Standing next to this glass was another glass, half full. To this glass, the world was full of possibilities. The beverage it held was being enjoyed, and it felt fortunate to be on the table in the first place.

“How exciting,” the glass thought. “This could go anywhere.”

One moment the glass half empty looked at the glass half full. The glass half full smiled.

“Hi,” offered the glass half empty.

“Hi,” smiled the glass half full.

Then the glass half full poured itself into the glass half empty and they enjoyed a new life together happily ever after.

4 comments… add one
  • Luke July 16, 2007, 9:32 pm

    Seeing as the glasses are the characters (not the liquid in them), I find it necessary to note the following possibilities:

    1. The liquid represents the spirit, and the glass represents the physical body. The optimist glass has committed suicide so that he can possess the body of the pessimist glass. This obviously means that the optimist glass enjoys looking at his own empty corpse, which calls into question his identity of the optimist. What kind of sadistic beverage would want to haunt his fellow, only to imbue him with a sense of the morbid?

    2. The glass represents the whole person, and the liquid represents their possessions. Like Shel Silverstein’s Giving Tree (in my top five favorite philanthropic flora of all time), the optimistic glass gives the pessimistic glass all of his liquid, because he’s nice like that.

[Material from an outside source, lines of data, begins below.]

Simulation summary

Re3WZr2 in P6_3/mmc, #194
functional: r2SCAN
formation energy per atom: -0.34 eV per atom

HfO2 in P42/nmc
functional: r2SCAN
formation energy per atom: -3.75 eV per atom
measured: HfO2 (hafnia): formation enthalpy -1113 kJ/mol (298.15 K)

Ta3Y2TlO12 in P2/c, #13
functional: r2SCAN
formation energy per atom: -3.08 eV per atom

TiRh4Al in P4/mmm
functional: r2SCAN
formation energy per atom: -0.79 eV per atom

Ta3Re3Si2B in P-62m
functional: r2SCAN
formation energy per atom: -0.61 eV per atom

W3Zr2Si in P4_332, #212
functional: r2SCAN
formation energy per atom: -0.26 eV per atom

rocksalt ScSb
functional: r2SCAN
formation energy per atom: -1.12 eV per atom
measured: formation enthalpy -224 kJ/mol (298 K, direct synthesis calorimetry)

HgMgTe2 in I-42d, #122
functional: r2SCAN+rVV10
formation energy per atom: -0.58 eV per atom

AlNiTi in Cmcm, #63
functional: r2SCAN
formation energy per atom: -0.55 eV per atom

Cd2BaP2 in P-3m1, #164
functional: r2SCAN+rVV10
formation energy per atom: -0.76 eV per atom

delta′-NbN in P63/mmc
functional: r2SCAN
formation energy per atom: -1.31 eV per atom
measured: NbN (phase not stated): formation enthalpy -237.42 kJ/mol (298 K)

Rh2Ti2Y in I4/mmm, #139
functional: PBEsol
formation energy per atom: -0.62 eV per atom

Zr6Re6AlSi5 in P-62m
functional: r2SCAN
formation energy per atom: -0.75 eV per atom

ZnAl2O4 spinel in Fd-3m
functional: r2SCAN
formation energy per atom: -2.91 eV per atom
measured: formation enthalpy -2071.1 kJ/mol (cubic, 298 K)

Ir2Os2MgY3 in P4/mmm, #123
functional: r2SCAN
formation energy per atom: -0.31 eV per atom

Sn2CuAs3 in Cc, #9
functional: r2SCAN+rVV10
formation energy per atom: -0.09 eV per atom

Ni2MoTa3B4 in Cm, #8
functional: r2SCAN
formation energy per atom: -0.69 eV per atom

Nb2N in P-3m1, #164, without spin polarization
functional: r2SCAN
formation energy per atom: -0.92 eV per atom
measured: Nb2N (phase not stated): formation enthalpy -59.9 kcal/mol, or -0.866 eV/atom (298 K)

InTi3 in I4/mmm, #139, without spin polarization
functional: r2SCAN
formation energy per atom: -0.18 eV per atom

TlInTeO6 in P321
functional: r2SCAN
formation energy per atom: -1.27 eV per atom

Hf3InB4 in P-6m2
functional: r2SCAN
formation energy per atom: -0.88 eV per atom

Cu2Mg3S4 in P42/nmc
functional: r2SCAN
formation energy per atom: -1.12 eV per atom

Th3SnO4 in P4/mmm
functional: PBEsol
formation energy per atom: -3.10 eV per atom

TiNb2V9B8C4 in Cmmm
functional: r2SCAN
formation energy per atom: -0.81 eV per atom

First-principles data

DFT (r2SCAN) predicts that orthorhombic Ba3Pb5 (No. 63) has an E_f of -0.7 eV/atom.

DFT (r2SCAN) predicts that W (no spin) has a mean atomic volume of 16 Å^3/atom. In experiments on W (Im-3m), the volume is 15.85 Å³/atom (298 K, diffraction).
Calculated properties

[HISS] HfTiCu (P4/nmm), (110) surface, 4.3 Å film: work function φ = 4.24 eV
[r²SCAN] MgSc2Co (P4/mmm) (remark: doubtful: the average over energy may be far from the value at the Fermi level itself, and can even change the other way): average DOS within approximately ±0.4 eV of the Fermi level = 0.450 states/eV per atom, degree of spin polarisation around EF = 34.89 %
[r2SCAN+rVV10] MgGeF4 (P1) (remark: doubtful): average electron effective mass = 1.73 m0
[HISS] BaPd5Au7 (C2): average DOS within approximately ±0.4 eV of the Fermi level = 0.253 states/eV per atom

But they don’t live happily ever after together, no. The pessimistic glass lives in a blissful paradise of brimming materialism–that is, until the thirsty human (a symbol for government taxes, of course) summarily gulps down all of his happiness. The optimistic glass lives alone in the rapture of the self-righteous.

    3. The glass represents the whole person, and the liquid represents the liquid inside the person. This is utterly depraved, and not suitable for a family-friendly website such as this.

    Seeing as my comment is about as long as the original story (not to mention full of superfluous, redundant, and repetitive verbosity), we must draw one or more of the following conclusions:

    1. I am a literary critic nonpareil; my incisive insights incite terror in all tale-tellers.

    2. I am incredibly bored.

    3. I am incredibly critical.

    4. I am literally bored.

    5. I am a literary critical board.

    6. I am critically bored. Literally.

  • jaced.com July 16, 2007, 10:18 pm

    This was jammed out in a few minutes on a Sunday morning after a dream. Now that you’ve mentioned it, I’ve put on my art analyst hat and am looking at it with a fresh eye in hindsight. I’d say one possibility is that:

    4. The liquid represents a thinking person; the glass represents how environmental circumstances — physical or otherwise — can influence the person’s perspective on existence. The two glasses, while identical, have influenced their respective beverages differently. The optimist’s perspective has been independent of (or in spite of) her circumstances in the glass, while the pessimist’s perspective has been shaped by the glass that holds him.

    Then the beverages meet. When the optimist beverage mixes with the pessimist beverage, they become one beverage. It’s the metaphor to be had here. When the optimist shares her healthy way of thinking with the pessimist, the pessimist’s perspective changes. Her essence is a stronger influence on him that his glass ever was.

    At the end of the day, there was really nothing different about the two beverages. The only thing they didn’t share was their attitude towards life. I suppose the beauty in this story is that we can learn from each other.

    The first sentence in your (first) #1 is a loose version of what I would conclude: the story, like life, is not about the glasses. It’s about the substance the glasses contain.

    Regardless of my analysis, art means whatever you want it to mean. Glad this one made you think. :)

  • Jenifer July 18, 2007, 8:25 am

    Wow, My perspective is nothing as philosophical as Luke’s! I hesitated to comment for that reason. I loved this analogy and feel it stands alone just as it is.